Lack of fulfillment and being passed up for a promotion are other reasons why workers are ditching their gigs. The study also confirmed the so-called turnover contagion effect hitting certain workplaces--that is, 58 percent of workers polled said seeing their peers quit influenced their decision to pursue new roles as well. 

For employers, this moment in time represents an opportunity to hit the reset button on their workplaces, says Cengage Group CEO Michael Hansen. "As millions reconsider what is important to them--in life and in their next job--there is an opportunity for employers to reconsider how they support employees' well-being and professional growth," he says.

Hansen recommends that employers invest in reskilling their workforce--offering opportunities to grow is a way not only to attract new workers, but also to retain your current ones. 

He explains this also goes beyond offering tuition reimbursement. Although Hansen thinks it's a great benefit, he believes that tuition reimbursement falls short since it's geared toward receiving a traditional degree.

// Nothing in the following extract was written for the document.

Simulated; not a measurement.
{"formula": "As4S3", "space_group": "Pnma", "property": "the elastic constants, and the bulk, shear and Young's moduli", "method": {"name": "small strains, starting from the crystal as relaxed in r²SCAN+D4", "program": "our DFT code", "run_in": "r²SCAN+D4", "as_run": ["Our DFT code strained the relaxed crystal, in r²SCAN+D4."], "in_general": "The cell is strained slightly along each independent direction, its atoms are relaxed, and the elastic constants are read from the stresses, in the ground state's own method and magnetic order. The moduli are Hill's means for a dense polycrystal at 0 K. They say how a perfect crystal gives at first, and nothing of when it yields or breaks. Our DFT code, VASP or ABINIT gives the forces and stresses, and our own scripts fit the constants to them. Outside our DFT code they also relax the atoms, and they correct VASP's stress for its cutoff.", "caveats": ["The moduli of chains, molecules or separate atoms can depend strongly on how dispersion forces are treated. In our tests on seven such crystals, rVV10 multiplied r²SCAN's bulk modulus by 1.0 to 2.1, most in a noble gas and least in those with hydrogen bonds.", "Another known form has the same space group, so a measurement may be of that."]}, "notes": ["Our DFT code strained the relaxed crystal, in r²SCAN+D4.", "The moduli of chains, molecules or separate atoms can depend strongly on how dispersion forces are treated. In our tests on seven such crystals, rVV10 multiplied r²SCAN's bulk modulus by 1.0 to 2.1, most in a noble gas and least in those with hydrogen bonds."], "values": {"bulk_modulus_in_GPa": 10, "shear_modulus_in_GPa": 5, "Young's_modulus_in_GPa": 14}, "structure": {"cell": {"a": 9.191, "b": 7.998, "c": 10.249}, "sites": [["As", "4c", 0.0182, 0.25, 0.0723], ["As", "4c", 0.1585, 0.25, 0.5589], ["As", "8d", 0.1495, 0.594, 0.7816], ["S", "4c", 0.3957, 0.25, 0.6139], ["S", "8d", 0.1658, 0.0389, 0.414]], "relaxed_in": "r²SCAN+D4", "starting_structure": "a measured one from the Crystallography Open Database"}, "notes_on_the_results": {"notes": ["Elastic constants in GPa (atoms relaxed under strains of about 1%, x along a and y in the plane of a and b): C₁₁ = 17.5, C₁₂ = 7.2, C₁₃ = 6.7, C₂₂ = 12.7, C₂₃ = 9.1, C₃₃ = 14.1, C₄₄ = 7.8, C₅₅ = 8.5, C₆₆ = 7.3.", "A polycrystal, by Hill's mean: bulk modulus 10.0 GPa, shear modulus 5.4 GPa, Young's modulus 13.8 GPa, Poisson's ratio 0.27.", "A scan of these strained cells with the program dftd4 found no sharp step in D4."]}, "run_times": {"this_calculation": ["Our DFT code, r²SCAN+D4 relaxation in a fixed cell for the elastic constants, 7 runs (28 atoms, 36 k-points): from 10 s (1 step) to 84 s (5 steps) on 16 vCPUs, summing to 5.5 min.", "dftd4, D4 dispersion coefficients under strain (28 atoms): 2 s on 4 vCPUs (AMD EPYC).", "Together these used 87 vCPU-minutes."]}}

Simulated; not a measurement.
{"formula": "Zr5Sb3As", "space_group": "P6_3/mcm", "property": "electric field gradients and quadrupole couplings", "method": {"name": "r²SCAN", "program": "dft", "known_error": "In our tests on 74 crystals, 83 quadrupole couplings of various elements lay typically 10% from the measured ones, and within 25% four times in five, though small ones can be far off."}, "notes": ["The gradients are for atoms at rest. Vzz is the tensor's principal value of largest size. A coupling is the size of eQVzz/h, for the isotope's tabulated quadrupole moment Q (Stone, IAEA, INDC(NDS)-0833, 2021). A site's number counts its element's sites in the structure's order.", "Spin–orbit coupling is left out, which can move the gradients at and beside Sb. In our tests it moved some heavy elements' by next to nothing, and Bi's in Bi₂Se₃ by over half."], "caution": "Some of these results are doubtful; see the notes after them.", "values": {"sites": {"Zr1": {"Vzz_1e21_V_per_m2": -2.33, "asymmetry": 0.0, "isotope": "91Zr", "quadrupole_coupling_size_MHz": 9.91, "highest_NQR_line_MHz": 2.97}, "Zr2": {"Vzz_1e21_V_per_m2": 4.72, "asymmetry": 0.6, "isotope": "91Zr", "quadrupole_coupling_size_MHz": 20.1, "highest_NQR_line_MHz": 5.67}, "Sb": {"Vzz_1e21_V_per_m2": 10.3, "asymmetry": 0.13, "isotope": "121Sb", "quadrupole_coupling_size_MHz": 135, "highest_NQR_line_MHz": 40.4}, "As": {"Vzz_1e21_V_per_m2": 10.2, "asymmetry": 0.0, "Vzz_axis": "along c (towards a neighbouring As)", "isotope": "75As", "quadrupole_coupling_size_MHz": 76.5, "highest_NQR_line_MHz": 38.2}}}, "structure": {"cell": {"a": 8.629, "c": 5.95}, "sites": [["Zr", "4d", "1/3", "2/3", 0], ["Zr", "6g", 0.2625, 0, 0.25], ["Sb", "6g", 0.6043, 0, 0.25], ["As", "2b", 0, 0, 0]], "relaxed_in": "r²SCAN", "starting_structure": "a calculated one from the Materials Project"}, "ground_state": {"method": "r²SCAN", "program": "dft", "energy_above_hull_meV_per_atom": 23, "magnetic_order": "none"}, "notes_on_the_results": {"notes": ["By Löwdin's projections, As's p orbital along the axis of Vzz holds 1.14 electrons, and the two across it 1.31 each on average. These counts move charge from anions to cations, so they compare only between sites with like neighbours, and to about 0.03 electron. In our tests an imbalance of under 0.2 electron followed the gradient poorly.", "At Zr1, Zr2 and Sb, a coarser mesh of k-points may change the gradient by up to a quarter, or by 0.04 × 10²¹ V/m² where it is small."]}, "run_times": {"this_property": ["r²SCAN single point with electric field gradients, 2 runs (18 atoms): 13 s (324 k-points) and 17 s (704 k-points) on 16 vCPUs (AMD EPYC).", "r²SCAN single point (18 atoms, 324 k-points): 18 s on 16 vCPUs (AMD EPYC).", "Together these used 13 vCPU-minutes."]}}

Some workers may want to see more imminent progress with something less time-consuming, such as a one-time course that lasts a few months. 

Hansen adds that it's striking to see the amount of people pursuing online training courses. "That says something about the dedication and resilience of the American workforce," he says. "These people aren't resigning because they're tired or exhausted; they're resigning because they have ambitions for themselves, goals, and aspirations."